Chupícuaro

  • Environment and Geography

    This culture’s territory was located in what is now the far north of Mexico, in the area of the states of Jalisco, Nayarit, Colima, Guerrero, Michoacán, and particularly Guanajuato. The region comprises three types of natural landscape: plateaus, volcanic mountain ranges, and grasslands. The grasslands are semi-tropical while the other areas have a temperate climate.

  • Economy and Technology

    The Chupícuaro economy was based on growing maize, beans, and gourds on suitable land close to riverbanks and on nearby hills. They complemented these activities with hunting, gathering, and fishing. Artifacts related to their resource use include obsidian arrowheads, maize crushing stones, and grinders.

  • Art

    The Chupícuaro produced polished ceramics decorated mainly with black and cream geometrical designs on a red background.
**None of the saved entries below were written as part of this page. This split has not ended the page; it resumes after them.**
Machine-learning estimates, not calculations

compound	space group	system	functional	remark	result
alpha-SnO	P4/nmm	nearest-neighbor pair of Sr at a Sn site and a Cu_Sn substitution	ML-predicted HSE06	-	binding energy for E_F pinned at mid-gap 0.17 eV
InP	F-43m	K in interstitial configuration in the +1 charge state, zinc-blende	ML-r2SCAN	-	diffusion barrier 1.21 eV
silicon	-	first-neighbour pair formed by an extra Cr atom between lattice sites and an interstitial Si atom	ML-predicted HSE06	shallow levels aren't counted	transition level for +1/0 relative to the VBM 0.42 eV
ferroelectric orthorhombic HfO2	-	P on the Hf sublattice and Mg on the Hf sublattice on neighbouring sites	ML-predicted HSE06	-	energy gain upon Mg_Hf(-2) + P_Hf(+1) → Mg_Hf–P_Hf(-1) 0.76 eV
α-quartz SiO2	P3221	Fe_Si-F_i complex	ML-estimated HSE06	-	binding energy (positive if they attract) (between neutral defects) 1.49 eV
β-Si3N4	-	Br on N's site next to P on Si's site	surrogate HSE06	shallow levels aren't counted	ε(-1/-3) − E_V 5.05 eV
2H-MoS2	P63/mmc	interstitial hydrogen beside a Ca_Mo substitution	surrogate HSE06	-	binding energy with pair and constituents neutral 1.88 eV
quartz-type GeO2	-	one Ti atom in place of a host Ge atom directly beside Y at a site normally held by Ge	ML-HSE06	shallow levels aren't counted	location of ε(+1/0) above the valence band edge 1.32 eV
These notes report only estimates from a machine-learned model of what the named methods would give, not calculations or measurements. Some random noise has been added.

This section concerns an interface holding 8.0e14 S atoms per square centimetre between Ga(010) and WSi-ended W5Si3-type W5Si3(110) (remark: this method has passed no lab check, and failed one on pairs that react), whose work of adhesion (energy per area to part the interface into relaxed surfaces, leaving the impurity where the energy is lower) in ML-r2SCAN+rVV10 is 1.0 J/m2.
For an overlayer of Ta(110) on B-type pentoxide-type Nb2O5(111) with Cl at an areal density of 6.9 nm^-2 at the buried interface (remark: this method failed a lab check: a work of adhesion's change between two substrates), we find the ML-r2SCAN+rVV10 relaxed interfacial work of separation to be 0.4 J/m2.
For the Mo(110)/Hf-ended SrHfO3(101) (orthorhombic perovskite structure) interface with H at 13.6 atoms per nm² (remark: this method failed a lab check: a work of adhesion's change between two substrates), the relaxed separation energy per unit area at the ML-r2SCAN+rVV10 level of theory is 0.5 J/m².
The ML-r2SCAN+rVV10 functional places the relaxed work of separation (cost per unit area of detaching the film, with the impurity on the more favourable face) for W(110)/bixbyite-type Sc2O3(110) with 8.8e14 S atoms per square centimetre between film and substrate (remark: this method failed a lab check: a work of adhesion's change between two substrates) at 0.7 J/m².
Density functional theory with ML-r2SCAN+rVV10 puts the work of separation after relaxation for rock salt-type HfC(001) covered first with B at a coverage of 0.89 ML and then with Y(0001) (remark: this method has passed no lab check, and failed one on pairs that react) at about 3.1 J/m².
ML-r2SCAN+rVV10 | an interface holding 3.6 atoms of Zr per square nanometre between NiAl(110) and Sc-ended aluminium diboride-type ScB2(11-21) (remark: this method has passed no lab check, and failed one on pairs that react) | relaxed separation work | 3.21 J/m²
For a system consisting of an overlayer of Ru(0001) on Ti-ended tetragonal perovskite-type PbTiO3(100) with 1.3e15 atoms/cm² of Mn at the buried interface (remark: this method failed a lab check: a work of adhesion's change between two substrates), the ML-r2SCAN+rVV10 relaxed film-substrate work of separation is about 2.89 J/m2.
Question: For SrF2(111) (fluorite structure) covered first with 2.3 atoms/nm² of S and then with Fe(110) (remark: not checked against measurements), what is the work of separation after relaxation in ML-r2SCAN? Answer: 0.1 J/m2.
Note that the ML-r2SCAN relaxed film-substrate work of separation for Pd(111) bonded to In2O3(11-20) (corundum structure) with an amount of N equivalent to 0.43 ML in between (remark: not checked against measurements) is about 0.7 J/m2.
[ML-r2SCAN] The relaxed separation work for the Ta(110)/fluorite-type SrF2(111) interface with Cl at a dose of 8.7e14 cm^-2 (remark: not checked against measurements) is 0.2 J/m2.
Note on a layer of Al3Sc(111) on a substrate of rhombohedral oxyfluoride-type YOF(0001) with Cl impurities at 4.6e14 cm⁻² sandwiched between them (remark: this method failed a lab check: a work of adhesion's change between two substrates): relaxed work of separation (impurity left on the energetically preferred surface) with ML-r2SCAN+rVV10 is 0.4 J/m².
The film-substrate work of separation (including relaxation, with the impurity remaining on the surface where it is more stable) that ML-r2SCAN+rVV10 assigns to the interface between Sb(0001) and Si-ended W5Si3(110) (W5Si3 structure) containing 12.0 atoms of O per square nanometre (remark: this method has passed no lab check, and failed one on pairs that react) is 0.3 J/m2.
With the ML-r2SCAN functional, the work of separation after relaxation for Rh(111) on cubic perovskite-type KTaO3(110) with 5.9e14 F atoms per square centimetre trapped beneath the film (remark: not checked against measurements) works out to 1.7 J/m².
Density functional theory with ML-r2SCAN puts the relaxed work of separation (impurity left on the energetically preferred surface) for Ag(111)/Sr2TiO4(001) (K2NiF4 structure) with 0.17 ML of Cl between film and substrate (remark: not checked against measurements) at about 0.2 J/m².
For the work of separation after relaxation for CuZn(110) deposited over an amount of B equivalent to 0.79 ML on ζ-Fe2N-type Mo2C(111) (remark: not checked against measurements), the ML-r2SCAN value is 2.27 J/m².
Checked the ML-r2SCAN+rVV10 relaxed separation work (lower of the values for leaving the impurity on the film or on the substrate) for Ru(0001) on TaB(111) (CrB structure) with S at a dose of 1.1e15 cm^-2 where the two meet (remark: this method has passed no lab check, and failed one on pairs that react) and got 2.1 J/m².
The ML-r2SCAN result for the interfacial work of separation (both surfaces relaxed, impurity retained by the one that binds it more strongly) of Ga(010) on ZrO2(110) (polar orthorhombic hafnia structure) with a sheet density of 9.0e14 O atoms per cm² trapped beneath the film (remark: not checked against measurements) is about 2.0 J/m2.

The ceramic forms they made include bowls with conical bases, dishes, and some bottles with stirrup handles. Multicolored human figurines were also made and decorated with the same designs used on their dishes, with barely discernable facial features. The best known Chupícuaro female figurines are the “diagonal eyed” figures, which were occasionally painted in vivid colors but usually left unpainted and finely decorated with appliqués of clay and clay slip. These figures are mostly represented nude and with clearly female anatomy, but some pieces are wearing elaborate headdresses and clothing, and all sport unique hairstyles and body decorations. The figurines date from the last stage of the ancient tradition of female representations that began with the Tlatilco culture. The Chupícuaro also produced ceramic flutes, ocarinas, and earpieces, and used bone and seashell to make a wide variety of ornaments.

  • Social Organization

    Few details of Chupícuaro social organization are known, but it is believed that individuals had specialized roles in production, given their mixed economy and their highly developed ceramic tradition.

  • Beliefs and Funerary Practices

    The Chupícuaro buried their dead in simple tombs that were 1.5-2 meters deep. The bodies were laid out on their backs and in no fixed orientation, although graves are often found around tecuiles or fire sites. Other earlier gravesites are marked with balls of rock. Abundant offerings are found near the graves, including ceramic items, figurines, and jade ornaments. In some cases, dogs were carefully buried alongside the deceased, perhaps in order to guide their owners to the next world. Urn burials ascribed to the Chupícuaro have also been found, as well as uncontextualized decapitated skulls, which has been interpreted as evidence of headhunting.

  • Settlement Pattern

    The Chupícuaro settled in permanent villages, where they built homes on platforms with stone facing and packed earth floors. They sometimes formed groups of dwellings that can be discerned today as lines of stones. No temple structures have been found, but there is evidence at the site of Tlatilco of an earthen platform that may have served as the base of a Chupícuaro temple, a pyramid made of some material that has since perished. This temple would have shared space with a group of residences also made from perishable materials.

  • History

    The Chupícuaro culture had its origins in the Ticomán culture, but emerged in the late pre-classical and early classical periods. Its ceramic tradition is related to those of El Arbolillo and Zacatenco, and the use of the stirrup handle has led to speculation that they may have been connected to Northern Peruvian cultures, in which this style of ceramic handle was common.